Workforce, June, 2003 by Carroll Lachnit

J. Robert Carr has been human resources director for the Association of Trial Lawyers and AARP. He knows the ins and outs of workforce issues in high-profile associations. Last month, he took the degree of difficulty up a notch. He became the human resources leader for the world's biggest HR organization--the Society for Human Resource Management.

On the first day of his second week, when Carr took time out for an interview, he was doing what all new employees do--meeting people, checking out the organizational landscape, and "doing a lot of listening." SHRM employs 250 people. Its membership stands at 175,000. And so there's a unique pressure on Carr, given that all those people are experts in his field.

"It's exciting and challenging all at once," says Carr. "One of the things that [SHRM president and CEO] Sue Meisinger wanted to make happen was that we walk the talk." In other words, this is no time for the shoemaker's kids to run barefoot in the quaint streets of Alexandria, Virginia, where SHRM is based.

In addition to his career in association work, Carr is an attorney. He served as assistant counsel for the office of the solicitor in the U.S. Department of Labor. He also had his own consulting firm, Carr & Associates LLC, based in Washington, D.C. He's been a member of SHRM since 1988.

Carr, 53, says that what attracted him to SHRM was that "HR has been particularly welcoming to me."

"It's a chance for me to give back to the profession," and bring both his knowledge of human resources and strategic planning for nonprofits to SHRM.

His full title is Vice President of Human Resources and Strategic Planning, and the strategic planning aspect is very important, Carr says. SHRM is in the midst of a multiyear review of what it must do to advance an organization whose members find themselves in a rapidly changing work landscape.

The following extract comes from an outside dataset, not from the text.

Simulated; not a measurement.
{"formula": "Sc2O3", "space_group": "Ia-3", "property": "a first look at the mean thermal expansion and, from orthorhombic up, each axis's", "method": {"name": "quasi-harmonic phonons in a learned potential, starting from the crystal as relaxed in r²SCAN", "program": "the learned potential PET-MAD", "settings": {"potential": "PET-MAD"}, "run_in": "PET-MAD", "by_quantity": ["bulk modulus: PET-MAD, Reuss's bound at 300 K, on a structure that the potential relaxed and DFT didn't", "Grüneisen parameter, linear thermal expansion: PET-MAD, quasi-harmonic to first order, on a structure that the potential relaxed and DFT didn't, at 300 K", "heat capacity: PET-MAD, quasi-harmonic to first order, at constant pressure, on a structure that the potential relaxed and DFT didn't, at 300 K", "mean linear thermal expansion: PET-MAD, quasi-harmonic to first order, on a structure that the potential relaxed and DFT didn't"], "in_general": "The potential, not DFT, relaxes the crystal, whose phonons are calculated with it pulled and pushed. Grüneisen's relation gives the expansion, at the volume of 0 K. A potential's phonons can change erratically with strain. Which axis expands most is often wrong. The potential gives the forces and stresses. Our own scripts relax the crystal and take its compliance and force constants by finite differences, phonopy interpolates those, and the scripts sum over the modes.", "caveats": ["This first-order formula was chosen here over the full quasi-harmonic one because it matched measured expansions better, and this crystal may have been among those compared."]}, "values": {"mean_linear_thermal_expansion_at_300_K_by_a_learned_potential_in_10⁻⁶/K": 7.5, "mean_linear_thermal_expansion_from_300_to_1000_K_by_a_learned_potential_in_10⁻⁶/K": 9.1, "mean_Grüneisen_parameter_at_300_K_by_a_learned_potential": 1.42, "thermal_pressure_coefficient_at_300_K_by_a_learned_potential_in_MPa/K": 3.76, "Reuss_bulk_modulus_at_300_K_by_a_learned_potential_in_GPa": "164.5 (and 171.8 at 0 K without vibrations)", "heat_capacity_at_constant_pressure_at_300_K_by_a_learned_potential_in_J/(K·mol_of_atoms)": 19.3, "thermal_expansion_along_a_at_300_K_by_a_learned_potential_in_10⁻⁶/K": 7.5, "thermal_expansion_along_b_at_300_K_by_a_learned_potential_in_10⁻⁶/K": 7.5, "thermal_expansion_along_c_at_300_K_by_a_learned_potential_in_10⁻⁶/K": 7.5}, "structure": {"cell": {"a": 9.836}, "sites": [["Sc", "8a", 0, 0, 0], ["Sc", "24d", 0.2859, 0, 0.25], ["O", "48e", 0.0955, 0.1415, 0.6311]], "relaxed_in": "r²SCAN", "starting_structure": "a measured one from the Crystallography Open Database"}, "notes_on_the_results": {"notes": ["Thermal expansion, quasi-harmonic to first order, in the learned potential PET-MAD, which learned r²SCAN. The potential itself relaxed the crystal, to 11.88 Å³ per atom, and every value here is for that structure, which DFT didn't relax. The phonons are on a dense mesh, with the crystal pulled and pushed a little. It leaves out electrons, spins, defects, melting and other changes of phase, and any anharmonicity beyond the modes' shift with strain.", "At 300 K the mean linear coefficient is 7.5 × 10⁻⁶/K. The mean coefficient is 1.9 at 100 K, 5.6 at 200 K, 8.4 at 400 K, 8.9 at 500 K, 9.4 at 700 K, 9.6 at 1000 K and 9.7 at 1300 K, and averages 9.1 from 300 to 1000 K. The modes and the stiffness are kept as at 0 K, so a real crystal's coefficient usually rises further when hot.", "At 300 K the coefficient is the mean Grüneisen parameter, 1.42, times the heat capacity, 2.65 J/(K cm³), over three times the bulk modulus, 166.6 GPa by Reuss's bound, all at the volume that zero-point motion gives at 0 K. The first two multiply to the thermal pressure coefficient, by which the pressure rises at fixed volume: 3.76 MPa/K.", "The lowest third of the modes, at 215 cm⁻¹ on average and with 75% of their kinetic energy on Sc, have a Grüneisen parameter of 1.11, and add 2.3 × 10⁻⁶/K to the mean coefficient. For the middle third (359 cm⁻¹, 67% on O) those are 1.81 and 3.3, and for the highest (527 cm⁻¹, 88% on O) 1.38 and 1.9.", "Zero-point motion changes the static crystal's volume by +0.80%, and warming to 300 K by a further +0.33%. That takes the bulk modulus from the static crystal's 171.8 GPa to 164.5. The heat capacity at 300 K is 19.1 J/(K·mol of atoms) at constant volume, and 19.3 at constant pressure."]}, "run_times": {"this_calculation": ["The learned potential PET-MAD, relaxation (40 atoms): 19 s on 4 vCPUs (AMD EPYC).", "The learned potential PET-MAD, relaxation, and quasi-harmonic phonons in supercells (40-atom unit cell): 2.7 min on 16 vCPUs (AMD EPYC).", "Together these used 45 vCPU-minutes."]}}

"The old issue was 'HR needs to be at the table.' In progressive organizations, at least, we're at that table, but how does HR interface with the organizational strategy? And sol have that in my title--strategic planning--as well. I've been asked to have direct accountability for strategic planning in our organization." In addition to developing its vision for the future, SHRM has been reviewing and making changes in the structure of its governance, another area in which Carr will be involved. The scandals of the corporate world have made everyone "jaundiced about the verbiage" that any organization puts forth.

"People are asking for greater accountability," he says. "They want to know, one, that they are being told the truth, two, that the leadership is accountable, and three, that we are all acting in an ethical manner."

Carr is certain that he'll hear plenty about the job he and the society are doing. "My experience has been that HR people are not shy and retiring folk. They'll let us know if they're not happy."